A Call to Arms: In Defence of Our Food

Ooooby
4 min readDec 17, 2015

This is a call to arms to all who agree that it’s time to rebuild our food system from the ground up as the dawn breaks on this exciting new era of connected and conscious consumerism.

Have we inadvertently discarded a profound means of connection over the last 30 years?

Among my fondest childhood memories were the times sat at my grandmother’s table as she served up Sunday lunch announcing “the tomatoes, lettuce, peas and potatoes are all OOTG (out of the garden). This labelling had a strong effect on me. Just knowing that those particular ingredients were lovingly grown by Grandpa gave them an almost divine status. I felt somehow more connected with my family as I savoured each mouthful and my sense of belonging was being nourished along with my body. Psychological or not, the effect on me was real.

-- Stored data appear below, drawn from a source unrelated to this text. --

Relaxed structures from a DFT study of these cases:
- bis(cyclopentadienyl)ruthenium adsorbed on a full inhibitor layer of acetylacetone (enol) (bound by Hacac → C5H7O2* + ½ H2; 2.7 per nm²) on bare Cu(111)
- the reaction RuCp2 → C10H9Ru* + H* (by C-H scission; RuCp2 = bis(cyclopentadienyl)ruthenium) at a full inhibitor layer of acetylacetone (enol) (bound by Hacac → C5H7O2* + ½ H2; 2.7 per nm²) on bare Cu(111)
- bis(cyclopentadienyl)ruthenium adsorbed on a full inhibitor layer of acetylacetone (enol) (bound by Hacac → C5H7O2* + ½ H2; 2.7 per nm²), less one molecule per cell, on bare Cu(111)
- the reaction RuCp2 → C10H9Ru* + H* (by C-H scission; RuCp2 = bis(cyclopentadienyl)ruthenium) at a full inhibitor layer of acetylacetone (enol) (bound by Hacac → C5H7O2* + ½ H2; 2.7 per nm²), less one molecule per cell, on bare Cu(111)

They can include metastable forms and reference structures, such as a clean host or a free molecule. Learned potentials proposed many of the starting structures, and made any amorphous part.

A slab (C25Cu108H31O6Ru), relaxed in r2SCAN+rVV10 with the first 54 atoms held:
171
Lattice="13.0813 0 0 -6.5407 11.3288 0 0 0 27.5" pbc="T T F"
Cu 2.907 0 6
Cu 7.267 0 6
Cu 11.628 0 6
Cu 0.727 1.259 6
Cu 5.087 1.259 6
Cu 9.448 1.259 6
Cu -1.454 2.518 6
Cu 2.907 2.518 6
Cu 7.267 2.518 6
Cu 0.727 3.776 6
Cu 5.087 3.776 6
Cu 9.448 3.776 6
Cu -1.454 5.035 6
Cu 2.907 5.035 6
Cu 7.267 5.035 6
Cu -3.634 6.294 6
Cu 0.727 6.294 6
Cu 5.087 6.294 6
Cu -1.454 7.553 6
Cu 2.907 7.553 6
Cu 7.267 7.553 6
Cu -3.634 8.811 6
Cu 0.727 8.811 6
Cu 5.087 8.811 6
Cu -5.814 10.07 6
Cu -1.453 10.07 6
Cu 2.907 10.07 6
Cu 1.454 0 8.055
Cu 5.814 0 8.055
Cu 10.174 0 8.055
Cu -0.727 1.259 8.055
Cu 3.634 1.259 8.055
Cu 7.994 1.259 8.055
Cu 1.454 2.518 8.055
Cu 5.814 2.518 8.055
Cu 10.174 2.518 8.055
Cu -0.727 3.776 8.055
Cu 3.634 3.776 8.055
Cu 7.994 3.776 8.055
Cu -2.907 5.035 8.055
Cu 1.454 5.035 8.055
Cu 5.814 5.035 8.055
Cu -0.727 6.294 8.055
Cu 3.634 6.294 8.055
Cu 7.994 6.294 8.055
Cu -2.907 7.553 8.055
Cu 1.454 7.553 8.055
Cu 5.814 7.553 8.055
Cu -5.087 8.811 8.055
Cu -0.727 8.811 8.055
Cu 3.634 8.811 8.055
Cu -2.907 10.07 8.055
Cu 1.454 10.07 8.055
Cu 5.814 10.07 8.055
Cu 2.176 1.253 10.062
Cu 6.537 1.258 10.1
Cu 10.89 1.256 10.114
Cu -0.022 2.51 10.126
Cu 4.35 2.503 10.072
Cu 8.71 2.512 10.137
Cu 2.159 3.774 10.131
Cu 6.535 3.764 10.094
Cu 10.887 3.757 10.14
Cu -0.008 4.999 10.118
Cu 4.361 5.022 10.057
Cu 8.711 5.018 10.093
Cu -2.187 6.274 10.072
Cu 2.197 6.294 10.093
Cu 6.529 6.299 10.134
Cu 0.019 7.549 10.074
Cu 4.322 7.55 10.116
Cu 8.716 7.547 10.136
Cu -2.203 8.813 10.117
Cu 2.185 8.781 10.11
Cu 6.534 8.786 10.098
Cu -4.364 10.041 10.106
Cu -0.011 10.034 10.137
Cu 4.344 10.052 10.08
Cu -2.175 11.303 10.097
Cu 2.18 11.323 10.108
Cu 6.528 11.317 10.062
Cu -1.405 7.534 12.024
Cu 2.889 0.013 12.08
Cu 0.747 1.196 12.072
Cu 5.056 1.243 12.119
Cu 2.915 2.48 12.115
Cu 5.036 3.741 12.082
Cu 9.435 3.765 12.142
Cu -1.403 5.05 12.14
Cu 2.918 5.007 12.134
Cu 7.191 5.07 12.103
Cu 0.739 6.249 12.058
Cu -3.631 6.299 12.081
Cu 5.051 6.296 12.14
Cu 5.077 8.809 12.112
Cu 2.921 10.058 12.115
Cu 7.244 10.08 12.091
Cu 0.715 11.324 12.119
Cu 5.105 11.27 12.095
Cu 9.426 1.194 12.181
Cu 7.185 2.443 12.171
Cu -1.417 2.472 12.179
Cu 0.778 3.735 12.249
Cu 7.216 7.557 12.221
Cu -3.631 8.816 12.203
Cu 0.783 8.805 12.186
Cu -1.422 10.083 12.206
Cu 2.87 7.548 12.466
H 3.696 6.161 13.088
O 7.813 3.763 13.647
O -2.928 5.189 13.729
O 10.428 2.177 13.828
O 8.409 8.045 13.938
O -2.256 9.39 13.944
C 1.791 8.406 13.998
O -0.029 3.237 14.069
H -0.077 7.19 14.348
C 0.636 7.906 14.733
H 3.374 9.822 14.737
H 4.518 0.633 14.815
H 1.831 1.288 14.757
H 2.877 4.665 14.764
C 7.759 4.002 14.912
C 2.451 9.292 14.937
C 10.713 1.75 15.008
C 0.048 2.378 15.004
C 9.876 5.305 14.977
C -4.871 8.705 15.018
H 6.086 8.677 15
C -2.731 9.98 14.974
H 8.845 0.718 15.139
H 5.673 3.715 15.148
H 5.004 6.259 15.099
H -2.16 7.086 15.402
C 1.403 1.977 15.501
H 6.646 2.308 15.527
C -1.939 11.126 15.525
C 11.991 1.764 15.564
H 2.073 2.833 15.564
C 6.601 3.397 15.635
C 8.724 4.766 15.568
C 3.084 5.257 15.646
C -3.958 9.625 15.552
H -0.881 10.855 15.566
H -1.228 5.613 15.678
C 6.902 8.468 15.704
C 9.571 1.193 15.802
C -2.217 6.066 15.798
C 4.215 6.111 15.823
Ru 2.39 7.316 15.855
H 6.831 7.409 15.965
C 0.577 8.503 16.026
C 1.709 9.36 16.156
H 9.073 2.021 16.315
H 4.249 0.126 16.502
H 12.129 1.213 16.486
H 1.358 1.458 16.458
H -4.255 10.15 16.45
H 9.91 0.485 16.557
H 8.594 4.922 16.631
H 6.777 9.076 16.599
H 6.57 3.666 16.69
C 2.261 5.361 16.807
H -0.184 8.33 16.774
H -2.483 6.101 16.853
H 1.33 4.84 16.974
H 1.959 9.947 17.027
C 4.096 6.744 17.096
H 4.79 7.45 17.524
C 2.884 6.286 17.703
H 2.508 6.586 18.67

A slab (C25Cu108H31O6Ru), relaxed in r2SCAN+rVV10 with the first 54 atoms held:
171
Lattice="13.0813 0 0 -6.5407 11.3288 0 0 0 27.5" pbc="T T F"
Cu 2.907 0 6
Cu 7.267 0 6
Cu 11.628 0 6
Cu 0.727 1.259 6
Cu 5.087 1.259 6
Cu 9.448 1.259 6
Cu -1.454 2.518 6
Cu 2.907 2.518 6
Cu 7.267 2.518 6
Cu 0.727 3.776 6
Cu 5.087 3.776 6
Cu 9.448 3.776 6
Cu -1.454 5.035 6
Cu 2.907 5.035 6
Cu 7.267 5.035 6
Cu -3.634 6.294 6
Cu 0.727 6.294 6
Cu 5.087 6.294 6
Cu -1.454 7.553 6
Cu 2.907 7.553 6
Cu 7.267 7.553 6
Cu -3.634 8.811 6
Cu 0.727 8.811 6
Cu 5.087 8.811 6
Cu -5.814 10.07 6
Cu -1.453 10.07 6
Cu 2.907 10.07 6
Cu 1.454 0 8.055
Cu 5.814 0 8.055
Cu 10.174 0 8.055
Cu -0.727 1.259 8.055
Cu 3.634 1.259 8.055
Cu 7.994 1.259 8.055
Cu 1.454 2.518 8.055
Cu 5.814 2.518 8.055
Cu 10.174 2.518 8.055
Cu -0.727 3.776 8.055
Cu 3.634 3.776 8.055
Cu 7.994 3.776 8.055
Cu -2.907 5.035 8.055
Cu 1.454 5.035 8.055
Cu 5.814 5.035 8.055
Cu -0.727 6.294 8.055
Cu 3.634 6.294 8.055
Cu 7.994 6.294 8.055
Cu -2.907 7.553 8.055
Cu 1.454 7.553 8.055
Cu 5.814 7.553 8.055
Cu -5.087 8.811 8.055
Cu -0.727 8.811 8.055
Cu 3.634 8.811 8.055
Cu -2.907 10.07 8.055
Cu 1.454 10.07 8.055
Cu 5.814 10.07 8.055
Cu 8.725 0.004 10.091
Cu 2.181 1.264 10.137
Cu 6.527 1.261 10.135
Cu 10.904 1.26 10.124
Cu 4.356 2.487 10.097
Cu 2.155 3.766 10.093
Cu 6.522 3.752 10.116
Cu -0.024 5.01 10.107
Cu 4.355 5.025 10.064
Cu 8.72 5.008 10.098
Cu -2.19 6.269 10.089
Cu 2.197 6.284 10.129
Cu 6.523 6.29 10.069
Cu -0.006 7.55 10.077
Cu 4.31 7.548 10.135
Cu 8.707 7.537 10.082
Cu -2.199 8.8 10.066
Cu 2.169 8.782 10.09
Cu 6.528 8.793 10.073
Cu 0.014 10.038 10.094
Cu -4.357 10.072 10.099
Cu 4.358 10.052 10.07
Cu -6.53 11.327 10.098
Cu -2.179 11.324 10.09
Cu -0.008 2.487 10.164
Cu 8.719 2.511 10.153
Cu 10.89 3.749 10.167
Cu 2.909 2.547 12.139
Cu 5.06 3.784 12.139
Cu 7.193 5.076 12.069
Cu 0.715 6.283 12.057
Cu 5.068 6.314 12.095
Cu 9.392 6.34 12.099
Cu 7.248 7.541 12.134
Cu -1.468 7.566 12.082
Cu -3.636 8.787 12.126
Cu 5.096 8.785 12.129
Cu -1.424 9.996 12.067
Cu 2.933 10.042 12.052
Cu 7.272 9.987 12.101
Cu 5.116 11.23 12.084
Cu -3.614 11.263 12.124
Cu 0.73 11.286 12.092
Cu 0.762 1.151 12.203
Cu 5.12 1.193 12.189
Cu 9.421 1.173 12.172
Cu 11.628 2.443 12.21
Cu 7.205 2.486 12.201
Cu 0.77 3.8 12.152
Cu 9.377 3.787 12.195
Cu 2.918 5.044 12.163
Cu -1.464 5.107 12.164
Cu 0.751 8.783 12.2
Cu 2.885 7.555 12.393
H 3.633 3.781 13.112
O 3.871 0.807 13.824
O -0.32 3.384 13.768
O 10.252 4.86 13.806
O 10.573 1.662 13.872
O 8.057 3.172 13.935
C 1.761 8.29 13.948
O 1.091 0.888 14.171
H 4.823 5.578 14.414
H 0.536 6.501 14.541
H 2.791 10.228 14.46
H -1.042 10.103 14.704
C 1.013 7.425 14.843
C 2.188 9.392 14.794
C 3.834 0.073 14.884
C 9.786 5.302 14.917
H -2.307 7.182 14.884
H 5.866 7.992 14.933
C -0.308 3.21 15.032
H 5.729 3.273 15.044
C 7.785 3.821 14.997
H 5.995 10.398 14.981
C 1.344 0.038 15.072
C 10.677 1.875 15.124
H 5.897 0.355 15.345
C 4.672 6.148 15.321
H 1.187 4.688 15.442
C -1.394 10.891 15.388
H 8.737 1.055 15.461
H 1.735 3.022 15.468
C 8.597 4.851 15.499
C -3.897 11.016 15.498
C -2.479 6.361 15.59
C 5.23 7.43 15.602
C -1.362 2.6 15.717
C 6.558 3.398 15.748
Ru 3.034 7.591 15.666
C 6.707 10.72 15.75
C 0.91 3.681 15.761
H -1.499 5.943 15.838
C 9.665 1.208 16.012
C 0.948 7.998 16.145
C 1.678 9.224 16.114
H 6.745 2.417 16.196
H 10.051 0.226 16.307
H -3.817 10.34 16.339
H 12.736 0.138 16.365
H 8.284 5.324 16.42
C 3.898 5.734 16.443
H 6.994 9.871 16.368
H -1.457 10.475 16.393
H 6.28 4.1 16.532
H 3.364 4.801 16.534
H -2.95 6.743 16.495
H -1.328 2.613 16.8
H 0.789 3.649 16.844
H 9.481 1.787 16.918
C 4.804 7.813 16.909
H 1.82 9.897 16.948
H 0.444 7.58 17.004
C 3.979 6.765 17.43
H 5.05 8.734 17.415
H 3.5 6.758 18.398

A slab (C15Cu108H21O6), relaxed in r2SCAN+rVV10 with the first 54 atoms held:
150
Lattice="13.0813 0 0 -6.5407 11.3288 0 0 0 25" pbc="T T F"
Cu 2.907 0 6
Cu 7.267 0 6
Cu 11.628 0 6
Cu 0.727 1.259 6
Cu 5.087 1.259 6
Cu 9.448 1.259 6
Cu -1.454 2.518 6
Cu 2.907 2.518 6
Cu 7.267 2.518 6
Cu 0.727 3.776 6
Cu 5.087 3.776 6
Cu 9.448 3.776 6
Cu -1.454 5.035 6
Cu 2.907 5.035 6
Cu 7.267 5.035 6
Cu -3.634 6.294 6
Cu 0.727 6.294 6
Cu 5.087 6.294 6
Cu -1.454 7.553 6
Cu 2.907 7.553 6
Cu 7.267 7.553 6
Cu -3.634 8.811 6
Cu 0.727 8.811 6
Cu 5.087 8.811 6
Cu -5.814 10.07 6
Cu -1.453 10.07 6
Cu 2.907 10.07 6
Cu 1.454 0 8.056
Cu 5.814 0 8.056
Cu 10.174 0 8.056
Cu -0.727 1.259 8.056
Cu 3.634 1.259 8.056
Cu 7.994 1.259 8.056
Cu 1.454 2.518 8.056
Cu 5.814 2.518 8.056
Cu 10.174 2.518 8.056
Cu -0.727 3.776 8.056
Cu 3.634 3.776 8.056
Cu 7.994 3.776 8.056
Cu -2.907 5.035 8.056
Cu 1.454 5.035 8.056
Cu 5.814 5.035 8.056
Cu -0.727 6.294 8.056
Cu 3.634 6.294 8.056
Cu 7.994 6.294 8.056
Cu -2.907 7.553 8.056
Cu 1.454 7.553 8.056
Cu 5.814 7.553 8.056
Cu -5.087 8.811 8.056
Cu -0.727 8.811 8.056
Cu 3.634 8.811 8.056
Cu -2.907 10.07 8.056
Cu 1.454 10.07 8.056
Cu 5.814 10.07 8.056
Cu 0.002 0.002 10.103
Cu 2.172 1.25 10.121
Cu 10.9 1.258 10.122
Cu 4.357 2.49 10.104
Cu 6.542 3.749 10.097
Cu 2.161 3.765 10.114
Cu -0.021 5.014 10.128
Cu 4.355 5.023 10.076
Cu 8.719 5.007 10.099
Cu -2.188 6.274 10.097
Cu 2.174 6.28 10.084
Cu 6.524 6.286 10.078
Cu -0.008 7.538 10.083
Cu 4.345 7.537 10.089
Cu 8.703 7.539 10.081
Cu -2.196 8.797 10.072
Cu 2.167 8.789 10.086
Cu 6.523 8.796 10.075
Cu -4.361 10.07 10.097
Cu 0 10.053 10.074
Cu 4.348 10.052 10.08
Cu -2.179 11.323 10.098
Cu 2.185 11.326 10.105
Cu 6.532 1.256 10.153
Cu -0.003 2.495 10.165
Cu 8.722 2.506 10.159
Cu 10.895 3.756 10.163
Cu 2.91 2.549 12.113
Cu 5.059 3.79 12.097
Cu 2.922 5.053 12.133
Cu 7.2 5.073 12.074
Cu 0.746 6.323 12.121
Cu 5.063 6.287 12.137
Cu 9.397 6.343 12.094
Cu 2.903 7.53 12.141
Cu 7.237 7.535 12.138
Cu -1.448 7.572 12.112
Cu -3.637 8.783 12.121
Cu 0.731 8.784 12.141
Cu 5.072 8.76 12.133
Cu -1.429 10.006 12.082
Cu 2.897 9.994 12.124
Cu 7.259 9.979 12.096
Cu 5.093 11.21 12.088
Cu -3.624 11.252 12.122
Cu 0.719 11.261 12.122
Cu 0.758 1.145 12.202
Cu 9.4 1.14 12.175
Cu 5.109 1.221 12.2
Cu 11.641 2.444 12.181
Cu 7.206 2.488 12.215
Cu 0.801 3.814 12.185
Cu 9.383 3.783 12.186
Cu -1.435 5.115 12.176
O 3.795 0.926 13.786
O 10.535 1.683 13.784
O -0.346 3.337 13.756
O -2.79 4.849 13.771
O 8.004 3.288 13.936
O 1.01 0.837 14.165
H 5.624 3.939 14.83
H -1 10.363 14.79
C 3.807 0.245 14.886
C 7.738 4.026 14.944
C 9.856 5.338 14.877
H -2.345 7.263 14.858
H 6.269 9.976 14.914
C -0.379 3.18 15.022
C 1.328 0.017 15.073
C 10.634 1.798 15.052
H 5.854 0.688 15.269
C -1.386 11.189 15.406
H 8.617 1.317 15.486
H 1.666 3.154 15.505
H 0.971 4.765 15.458
C 8.633 4.981 15.451
C -2.366 6.382 15.514
C -3.889 11.122 15.515
C 6.403 3.833 15.595
H -1.337 6.018 15.579
C -1.423 2.516 15.681
C 6.75 10.567 15.705
H 3.197 11.312 15.667
C 0.781 3.737 15.78
C 9.612 1.054 15.853
H 6.328 2.814 15.984
H 5.996 11.257 16.088
H 8.338 5.508 16.348
H 6.221 4.542 16.401
H -3.756 10.485 16.38
H -1.408 10.869 16.447
H -2.722 6.674 16.5
H 7.085 9.898 16.496
H -1.399 2.502 16.762
H 9.685 1.253 16.92
H 0.641 3.696 16.859

A slab (C25Cu108H31O6Ru), relaxed in r2SCAN+rVV10 with the first 54 atoms held:
171
Lattice="13.0813 0 0 -6.5407 11.3288 0 0 0 27.5" pbc="T T F"
Cu 2.907 0 6
Cu 7.267 0 6
Cu 11.628 0 6
Cu 0.727 1.259 6
Cu 5.087 1.259 6
Cu 9.448 1.259 6
Cu -1.454 2.518 6
Cu 2.907 2.518 6
Cu 7.267 2.518 6
Cu 0.727 3.776 6
Cu 5.087 3.776 6
Cu 9.448 3.776 6
Cu -1.454 5.035 6
Cu 2.907 5.035 6
Cu 7.267 5.035 6
Cu -3.634 6.294 6
Cu 0.727 6.294 6
Cu 5.087 6.294 6
Cu -1.454 7.553 6
Cu 2.907 7.553 6
Cu 7.267 7.553 6
Cu -3.634 8.811 6
Cu 0.727 8.811 6
Cu 5.087 8.811 6
Cu -5.814 10.07 6
Cu -1.453 10.07 6
Cu 2.907 10.07 6
Cu 1.454 0 8.055
Cu 5.814 0 8.055
Cu 10.174 0 8.055
Cu -0.727 1.259 8.055
Cu 3.634 1.259 8.055
Cu 7.994 1.259 8.055
Cu 1.454 2.518 8.055
Cu 5.814 2.518 8.055
Cu 10.174 2.518 8.055
Cu -0.727 3.776 8.055
Cu 3.634 3.776 8.055
Cu 7.994 3.776 8.055
Cu -2.907 5.035 8.055
Cu 1.454 5.035 8.055
Cu 5.814 5.035 8.055
Cu -0.727 6.294 8.055
Cu 3.634 6.294 8.055
Cu 7.994 6.294 8.055
Cu -2.907 7.553 8.055
Cu 1.454 7.553 8.055
Cu 5.814 7.553 8.055
Cu -5.087 8.811 8.055
Cu -0.727 8.811 8.055
Cu 3.634 8.811 8.055
Cu -2.907 10.07 8.055
Cu 1.454 10.07 8.055
Cu 5.814 10.07 8.055
Cu 2.183 1.236 10.096
Cu 6.531 1.233 10.075
Cu 10.893 1.262 10.091
Cu -0.016 2.52 10.095
Cu 4.363 2.516 10.104
Cu 8.723 2.522 10.102
Cu 2.155 3.759 10.104
Cu 6.532 3.759 10.094
Cu 10.885 3.77 10.126
Cu -0.015 5.018 10.105
Cu 4.365 5.022 10.126
Cu -2.206 6.275 10.146
Cu 2.182 6.279 10.078
Cu 6.527 6.273 10.077
Cu -0.003 7.538 10.08
Cu 4.373 7.538 10.137
Cu 8.728 7.519 10.093
Cu -2.18 8.804 10.072
Cu 2.172 8.793 10.083
Cu 6.527 8.817 10.121
Cu 4.346 10.044 10.09
Cu -4.385 10.064 10.124
Cu -0.001 10.053 10.082
Cu -2.208 11.313 10.107
Cu 2.167 11.316 10.078
Cu 6.536 11.302 10.103
Cu 8.718 5.032 10.188
Cu 7.29 7.524 12.028
Cu 5.088 1.223 12.125
Cu 9.419 1.188 12.111
Cu 0.727 1.254 12.07
Cu 7.245 2.437 12.08
Cu 11.597 2.427 12.139
Cu 2.905 2.503 12.122
Cu 2.879 5.021 12.108
Cu 7.198 4.984 12.128
Cu -1.466 5.086 12.141
Cu 0.738 6.307 12.107
Cu 2.877 7.538 12.121
Cu -1.422 7.565 12.108
Cu -3.59 8.778 12.056
Cu 0.728 8.799 12.136
Cu 2.864 10.048 12.119
Cu -1.427 10.053 12.106
Cu 0.712 11.293 12.136
Cu 5.05 11.327 12.075
Cu 2.944 0.005 12.206
Cu 5.073 3.715 12.189
Cu 9.43 3.735 12.187
Cu 0.761 3.765 12.177
Cu 5.075 6.296 12.199
Cu 5.024 8.816 12.19
Cu 7.272 10.05 12.207
Cu -3.635 6.307 12.339
O -0.872 3.74 13.645
O 6.058 9.435 13.913
O -4.471 10.47 13.905
O 9.317 3.374 14.124
C 6.219 5.062 14.133
H 7.312 5.06 14.201
C 5.502 6.293 14.282
O 9.06 6.394 14.337
H 6.016 7.24 14.385
H -2.229 8.54 14.405
H 5.638 2.96 14.702
C 5.394 4.014 14.696
H -1.521 6.961 14.729
C -0.879 3.715 14.946
C 4.251 5.991 14.941
H 3.854 10.578 14.899
C 4.12 4.572 15.031
C 5.917 10.125 14.981
C -4.837 10.999 15.011
H 3.009 1.34 15.075
H 3.198 4.021 15.146
H 3.435 6.692 15.06
C -2.202 7.716 15.135
H 1.111 3.06 15.209
H 0.921 4.807 15.215
C 9.736 3.339 15.307
C -3.577 7.126 15.277
C -6.122 10.871 15.55
C 0.47 3.873 15.57
C 4.558 10.118 15.606
C 2.737 0.493 15.718
C -2.002 3.53 15.727
H 4.225 9.086 15.746
H -2.894 11.229 15.846
H 8.06 2.254 16.033
H -1.806 8.103 16.074
C 8.698 3.078 16.362
H 8.063 3.967 16.447
C -4.3 7.487 16.429
H 0.21 0.064 16.475
O 7 5.951 16.469
H 4.524 10.656 16.552
H 2.389 0.853 16.685
H 0.439 3.862 16.659
H -1.835 3.507 16.796
Ru 5.12 4.977 16.868
C 7.539 7.018 16.887
H -3.855 8.278 17.021
H 9.13 2.852 17.336
H 3.415 2.732 17.365
H 5.798 7.979 17.627
H 2.448 5.218 17.835
C 3.932 3.532 17.874
C 6.832 7.827 17.944
C 3.424 4.849 18.114
H 7.31 8.792 18.104
H 5.917 2.608 18.382
C 5.258 3.462 18.418
C 4.434 5.594 18.817
H 6.799 7.281 18.889
C 5.554 4.723 19.004
H 4.344 6.608 19.172
H 6.499 4.991 19.452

Little did I know then that bonding with the people and places around me by literally putting meaningful morsels inside my body would become far less common over the next 30 years. The spirit of OOTG has been insidiously strangled and discarded as we charged headlong into the brave new world of Food Inc.

We are what we eat, and the story behind our food connects us with the people, places and processes that have contributed to our meals. How meaningful these connections are comes down to what we’re connecting to. It’s hard to feel a meaningful connection to a carrot that has been industrially grown and processed in some distant location that you can’t relate to. By contrast, the story behind the life journey of a carrot grown in a nearby farm by a farmer you might bump into in the street, has a certain romance that triggers a feeling of kinship.

Today our society is suffering from a deplorable lack of connection and I can’t help but wonder how much our sterile, homogenised and detached food system has contributed to this.

The question is ‘what are we to do about it?’ Do we stand by as our food continues down the road of hyper commoditisation or do we stand up and take decisive action to rebuild the systems that bring meaning and connection back to our daily bread?

Food has a greater direct and fundamental effect on people and planet than any other industry and it holds the greatest potential for social and ecological healing in the shortest period of time. If just a handful of the right strategic players can act together around a set of unifying supply chain principles then I believe with absolute certainty that the next decade will deliver a turning point to put us on a restorative trajectory.

The good news is that there is already a global resurgence for a renewed food system, which is building momentum largely due to the prolific sharing on social media of opinions and research findings in favour of food we can relate to and trust. Pair this rise in demand with unprecedented adoption of online shopping and we have the makings of an industry disruption to dwarf that of music and print media.

Ooooby.org (Out of our own back yards) has been developing a prototype operation, which demonstrates that there is a viable model for achieving a balance between the soft philosophical ethics of a social organisation and the hard practical execution of a commercial operation. We are walking an uncommon path on what feels like the ridgeline that divides the left from the right and in doing so we hope to draw from the strengths of both approaches, with our ownership and governance being held in a commons manner and our business operations being carried out with commercial adroitness. Our aim is to build rebuild connections between society and their growers so that small-scale growers and artisan producers can reclaim market share.

This shift to online shopping presents an enormous and convenient opportunity for society to adopt a better way to consume food. If we can build new systems around a commonly held platform that gives consumers access to the food they want at the tap of a button, then we can bring socially and ecologically responsible food back into the mainstream marketplace.

So this is a call to arms to all who agree that it’s time to rebuild our food system from the ground up as the dawn breaks on this exciting new era of connected and conscious consumerism. I invite leaders and innovators, individuals and organisations, to join us in designing and executing a collective entrepreneurial endeavour for the posterity of us all.